Problem details »
Check each statement against the text about Valmont below, answering yes if it agrees and no if it does not, and quote the deciding words for each.
1. Valmont's adventures are recounted by someone else.
2. No Valmont story has been anthologized more than "The Absent-Minded Coterie."
3. The pursued man and his confederates were punished.

Excerpt »
With no Watson, it is left to Valmont to recount his own adventures. He does so with sophistication, charm, elegant turns of phrase, and exactitude. I never once suspected the French detective of being an unreliable narrator, but will understand why others might. "The Mystery of the Five Hundred Diamonds" can be read as an attempt to defend the actions in the case that brought about his dismissal by the French government. And yet, so many of his other adventures are likewise tales of failure.

This is the beginning of "The Absent-Minded Coterie," the most anthologized Valmont story:
Some years ago I enjoyed the unique experience of pursuing a man for one crime, and getting evidence against him of another. He was innocent of the misdemeanour, the proof of which I sought, but was guilty of another most serious offense, yet he and his confederates escaped scot-free in circumstances which I now purpose to relate.

Given records »

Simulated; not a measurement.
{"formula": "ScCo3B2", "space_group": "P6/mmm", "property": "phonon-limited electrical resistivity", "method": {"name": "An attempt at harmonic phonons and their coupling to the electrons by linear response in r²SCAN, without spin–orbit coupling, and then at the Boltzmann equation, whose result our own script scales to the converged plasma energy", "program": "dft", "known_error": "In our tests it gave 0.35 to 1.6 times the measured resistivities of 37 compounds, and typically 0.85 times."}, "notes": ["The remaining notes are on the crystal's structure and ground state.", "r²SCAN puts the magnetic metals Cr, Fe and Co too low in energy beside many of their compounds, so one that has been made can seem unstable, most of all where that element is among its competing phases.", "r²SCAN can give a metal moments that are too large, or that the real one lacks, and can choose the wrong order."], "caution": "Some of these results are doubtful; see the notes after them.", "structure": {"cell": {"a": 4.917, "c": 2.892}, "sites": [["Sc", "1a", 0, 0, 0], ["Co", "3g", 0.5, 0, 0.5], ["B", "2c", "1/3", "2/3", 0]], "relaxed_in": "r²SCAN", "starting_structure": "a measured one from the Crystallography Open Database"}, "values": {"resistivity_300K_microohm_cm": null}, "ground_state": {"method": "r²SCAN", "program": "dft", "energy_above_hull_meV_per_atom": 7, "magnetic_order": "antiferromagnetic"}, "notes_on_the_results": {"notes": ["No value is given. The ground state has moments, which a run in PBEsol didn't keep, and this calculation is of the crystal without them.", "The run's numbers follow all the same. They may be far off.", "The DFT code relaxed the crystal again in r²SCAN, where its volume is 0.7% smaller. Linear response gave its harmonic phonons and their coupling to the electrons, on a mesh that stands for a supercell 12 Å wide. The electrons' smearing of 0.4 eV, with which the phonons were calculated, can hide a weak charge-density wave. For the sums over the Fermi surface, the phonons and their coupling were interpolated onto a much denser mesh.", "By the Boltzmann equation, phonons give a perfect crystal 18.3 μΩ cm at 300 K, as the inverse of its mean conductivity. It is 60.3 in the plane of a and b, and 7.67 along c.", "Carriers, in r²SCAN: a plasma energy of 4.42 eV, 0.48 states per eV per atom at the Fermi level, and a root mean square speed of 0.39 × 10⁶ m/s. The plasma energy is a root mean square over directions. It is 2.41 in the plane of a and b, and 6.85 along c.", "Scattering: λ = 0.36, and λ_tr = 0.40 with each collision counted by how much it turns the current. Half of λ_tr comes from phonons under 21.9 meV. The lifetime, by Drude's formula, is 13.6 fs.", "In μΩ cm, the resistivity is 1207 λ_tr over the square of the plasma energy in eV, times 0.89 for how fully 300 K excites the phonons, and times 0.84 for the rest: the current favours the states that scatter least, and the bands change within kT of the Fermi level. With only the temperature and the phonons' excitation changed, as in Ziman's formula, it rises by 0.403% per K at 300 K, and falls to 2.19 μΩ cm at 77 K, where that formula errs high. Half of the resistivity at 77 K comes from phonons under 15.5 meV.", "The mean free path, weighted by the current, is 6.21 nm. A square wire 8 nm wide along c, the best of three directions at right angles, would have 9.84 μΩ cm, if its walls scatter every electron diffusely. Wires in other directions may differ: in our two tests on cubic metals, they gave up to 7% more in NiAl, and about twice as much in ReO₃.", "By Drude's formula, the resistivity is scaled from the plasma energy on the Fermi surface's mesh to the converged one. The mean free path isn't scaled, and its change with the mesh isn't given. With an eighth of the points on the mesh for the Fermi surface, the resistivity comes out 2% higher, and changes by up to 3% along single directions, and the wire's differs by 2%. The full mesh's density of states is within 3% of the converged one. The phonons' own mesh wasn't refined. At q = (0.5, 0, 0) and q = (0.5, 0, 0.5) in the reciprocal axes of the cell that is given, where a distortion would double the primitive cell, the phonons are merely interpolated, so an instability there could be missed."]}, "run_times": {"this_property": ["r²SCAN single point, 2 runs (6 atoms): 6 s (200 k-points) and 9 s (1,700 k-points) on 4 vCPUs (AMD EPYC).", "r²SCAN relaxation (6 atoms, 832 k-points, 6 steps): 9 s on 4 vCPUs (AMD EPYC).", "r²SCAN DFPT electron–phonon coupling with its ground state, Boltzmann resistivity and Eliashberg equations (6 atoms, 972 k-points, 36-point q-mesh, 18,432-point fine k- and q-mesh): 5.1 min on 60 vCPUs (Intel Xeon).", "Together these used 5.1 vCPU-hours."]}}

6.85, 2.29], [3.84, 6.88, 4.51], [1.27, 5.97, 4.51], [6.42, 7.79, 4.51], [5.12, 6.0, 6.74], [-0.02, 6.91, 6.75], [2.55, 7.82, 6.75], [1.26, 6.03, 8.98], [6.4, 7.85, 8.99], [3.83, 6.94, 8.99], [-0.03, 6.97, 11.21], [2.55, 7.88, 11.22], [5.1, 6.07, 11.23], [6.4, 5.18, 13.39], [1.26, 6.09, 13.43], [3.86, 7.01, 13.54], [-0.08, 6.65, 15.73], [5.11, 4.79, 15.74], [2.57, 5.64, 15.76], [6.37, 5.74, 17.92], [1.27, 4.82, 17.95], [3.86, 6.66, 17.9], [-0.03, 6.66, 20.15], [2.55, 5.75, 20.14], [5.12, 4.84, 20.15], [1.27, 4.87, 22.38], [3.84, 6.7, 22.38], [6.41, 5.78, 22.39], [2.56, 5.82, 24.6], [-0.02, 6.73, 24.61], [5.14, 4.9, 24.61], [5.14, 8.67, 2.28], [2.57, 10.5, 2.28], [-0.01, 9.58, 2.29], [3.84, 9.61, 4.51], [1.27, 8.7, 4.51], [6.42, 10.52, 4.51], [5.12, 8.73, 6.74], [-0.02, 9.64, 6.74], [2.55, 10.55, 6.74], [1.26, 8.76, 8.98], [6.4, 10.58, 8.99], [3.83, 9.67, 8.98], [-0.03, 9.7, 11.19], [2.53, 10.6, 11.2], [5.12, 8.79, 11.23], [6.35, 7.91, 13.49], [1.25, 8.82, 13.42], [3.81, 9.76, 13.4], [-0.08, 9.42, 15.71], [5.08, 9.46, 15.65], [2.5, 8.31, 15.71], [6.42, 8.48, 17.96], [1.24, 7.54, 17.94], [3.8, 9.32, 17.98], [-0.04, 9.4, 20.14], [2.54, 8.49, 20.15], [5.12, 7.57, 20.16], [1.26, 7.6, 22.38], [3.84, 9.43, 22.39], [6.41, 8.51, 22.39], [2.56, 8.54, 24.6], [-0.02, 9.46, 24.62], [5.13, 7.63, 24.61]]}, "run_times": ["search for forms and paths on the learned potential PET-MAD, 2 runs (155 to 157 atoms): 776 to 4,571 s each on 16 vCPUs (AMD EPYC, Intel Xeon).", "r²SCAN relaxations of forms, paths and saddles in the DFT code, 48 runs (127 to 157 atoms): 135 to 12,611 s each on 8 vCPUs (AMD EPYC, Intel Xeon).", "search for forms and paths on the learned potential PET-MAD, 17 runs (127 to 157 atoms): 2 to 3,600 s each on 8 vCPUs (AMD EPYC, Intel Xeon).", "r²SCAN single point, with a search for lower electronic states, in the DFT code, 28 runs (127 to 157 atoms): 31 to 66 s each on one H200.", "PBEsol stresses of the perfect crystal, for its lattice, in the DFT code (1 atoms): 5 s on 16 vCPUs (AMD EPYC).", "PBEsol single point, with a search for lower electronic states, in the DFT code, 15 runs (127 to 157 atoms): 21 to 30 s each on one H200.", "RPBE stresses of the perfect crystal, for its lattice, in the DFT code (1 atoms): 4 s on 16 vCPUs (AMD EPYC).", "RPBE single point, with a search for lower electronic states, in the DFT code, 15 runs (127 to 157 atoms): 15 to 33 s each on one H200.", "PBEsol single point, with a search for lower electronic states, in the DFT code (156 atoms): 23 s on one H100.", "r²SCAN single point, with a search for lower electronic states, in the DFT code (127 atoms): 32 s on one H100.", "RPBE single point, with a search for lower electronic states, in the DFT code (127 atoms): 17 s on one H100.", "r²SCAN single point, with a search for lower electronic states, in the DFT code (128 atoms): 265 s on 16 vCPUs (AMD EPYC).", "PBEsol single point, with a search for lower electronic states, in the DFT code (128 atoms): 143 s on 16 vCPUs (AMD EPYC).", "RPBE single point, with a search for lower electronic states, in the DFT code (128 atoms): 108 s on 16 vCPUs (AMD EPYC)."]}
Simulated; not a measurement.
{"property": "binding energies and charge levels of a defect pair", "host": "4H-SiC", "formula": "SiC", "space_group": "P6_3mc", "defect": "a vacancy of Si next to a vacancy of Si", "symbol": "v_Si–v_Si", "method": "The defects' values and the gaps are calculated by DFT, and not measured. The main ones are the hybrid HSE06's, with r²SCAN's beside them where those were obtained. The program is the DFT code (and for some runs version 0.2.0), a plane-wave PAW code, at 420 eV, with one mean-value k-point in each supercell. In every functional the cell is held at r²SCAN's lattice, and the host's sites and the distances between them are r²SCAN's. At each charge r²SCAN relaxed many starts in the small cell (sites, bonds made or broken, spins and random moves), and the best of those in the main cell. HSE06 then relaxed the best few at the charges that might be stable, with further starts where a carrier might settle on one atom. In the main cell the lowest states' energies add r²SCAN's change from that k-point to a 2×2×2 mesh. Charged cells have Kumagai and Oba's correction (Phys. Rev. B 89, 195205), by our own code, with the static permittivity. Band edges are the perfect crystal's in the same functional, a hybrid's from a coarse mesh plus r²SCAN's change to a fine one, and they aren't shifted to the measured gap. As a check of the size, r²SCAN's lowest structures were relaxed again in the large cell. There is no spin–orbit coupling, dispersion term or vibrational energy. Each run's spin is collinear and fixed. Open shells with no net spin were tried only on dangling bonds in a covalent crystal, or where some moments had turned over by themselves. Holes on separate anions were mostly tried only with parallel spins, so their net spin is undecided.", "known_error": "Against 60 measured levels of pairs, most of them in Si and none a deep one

==

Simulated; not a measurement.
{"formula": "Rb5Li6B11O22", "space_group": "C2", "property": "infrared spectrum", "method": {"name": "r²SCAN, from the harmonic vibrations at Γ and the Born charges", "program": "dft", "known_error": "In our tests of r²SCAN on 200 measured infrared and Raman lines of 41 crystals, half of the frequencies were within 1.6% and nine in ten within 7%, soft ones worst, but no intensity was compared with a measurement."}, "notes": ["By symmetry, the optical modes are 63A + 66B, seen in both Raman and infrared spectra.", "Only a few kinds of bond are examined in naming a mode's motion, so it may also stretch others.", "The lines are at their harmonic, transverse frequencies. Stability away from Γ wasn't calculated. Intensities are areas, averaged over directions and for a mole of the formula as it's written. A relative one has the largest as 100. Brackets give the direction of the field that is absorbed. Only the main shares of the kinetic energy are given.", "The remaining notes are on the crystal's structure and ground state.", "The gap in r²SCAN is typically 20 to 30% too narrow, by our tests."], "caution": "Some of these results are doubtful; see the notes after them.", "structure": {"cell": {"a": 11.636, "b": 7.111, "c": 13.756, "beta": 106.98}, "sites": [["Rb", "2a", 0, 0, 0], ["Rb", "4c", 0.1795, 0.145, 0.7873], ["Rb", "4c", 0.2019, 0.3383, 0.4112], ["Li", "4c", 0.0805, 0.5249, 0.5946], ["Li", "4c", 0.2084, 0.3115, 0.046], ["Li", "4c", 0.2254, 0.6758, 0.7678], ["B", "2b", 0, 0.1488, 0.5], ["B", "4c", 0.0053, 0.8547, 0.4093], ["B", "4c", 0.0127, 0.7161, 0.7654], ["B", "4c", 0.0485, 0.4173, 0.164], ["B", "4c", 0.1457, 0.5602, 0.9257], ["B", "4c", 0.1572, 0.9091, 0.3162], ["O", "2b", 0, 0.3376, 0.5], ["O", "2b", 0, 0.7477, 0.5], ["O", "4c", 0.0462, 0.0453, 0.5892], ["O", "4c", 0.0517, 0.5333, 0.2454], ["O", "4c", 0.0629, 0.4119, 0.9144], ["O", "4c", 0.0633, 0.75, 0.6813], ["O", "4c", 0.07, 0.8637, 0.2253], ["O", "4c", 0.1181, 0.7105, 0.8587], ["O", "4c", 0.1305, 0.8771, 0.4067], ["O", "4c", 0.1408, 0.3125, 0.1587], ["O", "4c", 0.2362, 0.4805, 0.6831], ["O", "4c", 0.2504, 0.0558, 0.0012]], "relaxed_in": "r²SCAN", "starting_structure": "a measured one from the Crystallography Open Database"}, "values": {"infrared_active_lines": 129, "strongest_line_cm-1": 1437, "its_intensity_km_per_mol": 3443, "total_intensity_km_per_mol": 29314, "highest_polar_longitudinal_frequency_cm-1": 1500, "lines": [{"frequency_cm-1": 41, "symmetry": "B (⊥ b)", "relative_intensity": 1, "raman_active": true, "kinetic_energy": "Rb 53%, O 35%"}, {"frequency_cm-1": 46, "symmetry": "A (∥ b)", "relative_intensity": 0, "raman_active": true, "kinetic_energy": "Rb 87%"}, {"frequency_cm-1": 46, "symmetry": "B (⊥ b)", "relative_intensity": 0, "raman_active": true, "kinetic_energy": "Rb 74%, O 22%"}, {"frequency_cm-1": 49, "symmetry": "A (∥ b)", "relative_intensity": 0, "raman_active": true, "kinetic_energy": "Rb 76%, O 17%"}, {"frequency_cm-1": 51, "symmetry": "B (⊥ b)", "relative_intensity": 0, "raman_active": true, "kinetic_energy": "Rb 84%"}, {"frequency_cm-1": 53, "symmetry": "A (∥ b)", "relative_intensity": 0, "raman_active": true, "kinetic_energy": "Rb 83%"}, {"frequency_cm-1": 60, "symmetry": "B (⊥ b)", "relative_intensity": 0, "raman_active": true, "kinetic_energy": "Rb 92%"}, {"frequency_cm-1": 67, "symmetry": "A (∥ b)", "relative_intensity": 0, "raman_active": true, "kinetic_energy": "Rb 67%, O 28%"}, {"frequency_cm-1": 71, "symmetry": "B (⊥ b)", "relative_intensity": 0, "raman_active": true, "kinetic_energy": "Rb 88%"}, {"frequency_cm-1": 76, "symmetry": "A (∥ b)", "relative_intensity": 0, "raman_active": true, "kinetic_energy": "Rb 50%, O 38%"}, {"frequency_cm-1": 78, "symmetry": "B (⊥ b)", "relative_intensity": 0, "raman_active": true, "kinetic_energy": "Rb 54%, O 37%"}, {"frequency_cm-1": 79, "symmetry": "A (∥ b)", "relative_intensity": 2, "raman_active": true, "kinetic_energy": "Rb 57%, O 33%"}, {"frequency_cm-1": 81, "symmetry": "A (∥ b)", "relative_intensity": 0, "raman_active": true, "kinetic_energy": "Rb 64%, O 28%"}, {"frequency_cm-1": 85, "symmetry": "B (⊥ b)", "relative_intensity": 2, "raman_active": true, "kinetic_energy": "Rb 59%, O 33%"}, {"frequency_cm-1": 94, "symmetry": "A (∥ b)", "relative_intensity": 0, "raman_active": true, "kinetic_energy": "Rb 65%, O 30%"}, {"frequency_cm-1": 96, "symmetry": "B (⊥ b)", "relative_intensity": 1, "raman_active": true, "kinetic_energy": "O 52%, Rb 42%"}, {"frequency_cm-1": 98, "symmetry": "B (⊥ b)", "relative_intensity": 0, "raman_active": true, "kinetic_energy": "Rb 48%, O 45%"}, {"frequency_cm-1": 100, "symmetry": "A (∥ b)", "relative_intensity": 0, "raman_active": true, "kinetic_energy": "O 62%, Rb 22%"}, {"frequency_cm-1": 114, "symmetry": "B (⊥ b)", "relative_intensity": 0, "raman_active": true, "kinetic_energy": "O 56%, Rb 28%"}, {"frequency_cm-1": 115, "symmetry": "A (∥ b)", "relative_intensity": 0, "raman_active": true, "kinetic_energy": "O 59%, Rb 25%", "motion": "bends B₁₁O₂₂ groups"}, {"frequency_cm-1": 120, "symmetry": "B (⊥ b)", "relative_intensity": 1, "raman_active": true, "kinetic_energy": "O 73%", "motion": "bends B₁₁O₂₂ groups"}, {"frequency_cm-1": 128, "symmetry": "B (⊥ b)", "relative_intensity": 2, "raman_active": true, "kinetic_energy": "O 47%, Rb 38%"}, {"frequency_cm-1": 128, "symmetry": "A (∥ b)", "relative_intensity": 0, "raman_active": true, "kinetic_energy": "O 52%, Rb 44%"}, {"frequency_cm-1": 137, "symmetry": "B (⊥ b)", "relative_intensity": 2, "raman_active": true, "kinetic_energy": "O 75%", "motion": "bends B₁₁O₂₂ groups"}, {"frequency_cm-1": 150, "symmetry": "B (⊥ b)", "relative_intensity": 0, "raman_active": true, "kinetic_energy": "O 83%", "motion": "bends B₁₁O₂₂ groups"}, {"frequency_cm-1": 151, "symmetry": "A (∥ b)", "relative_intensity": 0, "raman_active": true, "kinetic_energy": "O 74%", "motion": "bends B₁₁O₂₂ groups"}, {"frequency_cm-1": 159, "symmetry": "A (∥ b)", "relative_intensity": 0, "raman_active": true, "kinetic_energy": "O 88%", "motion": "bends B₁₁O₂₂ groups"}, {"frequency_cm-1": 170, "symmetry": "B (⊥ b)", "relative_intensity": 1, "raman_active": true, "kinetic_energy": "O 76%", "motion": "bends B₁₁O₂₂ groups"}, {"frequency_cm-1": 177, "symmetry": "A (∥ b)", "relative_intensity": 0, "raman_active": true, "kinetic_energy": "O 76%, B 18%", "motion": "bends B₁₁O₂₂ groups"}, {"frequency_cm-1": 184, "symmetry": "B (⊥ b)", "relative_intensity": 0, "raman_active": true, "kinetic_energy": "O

Exercise result »
1. No: "it is left to Valmont to recount his own adventures"
2. Yes: "the most anthologized Valmont story"
3. No: "he and his confederates escaped scot-free"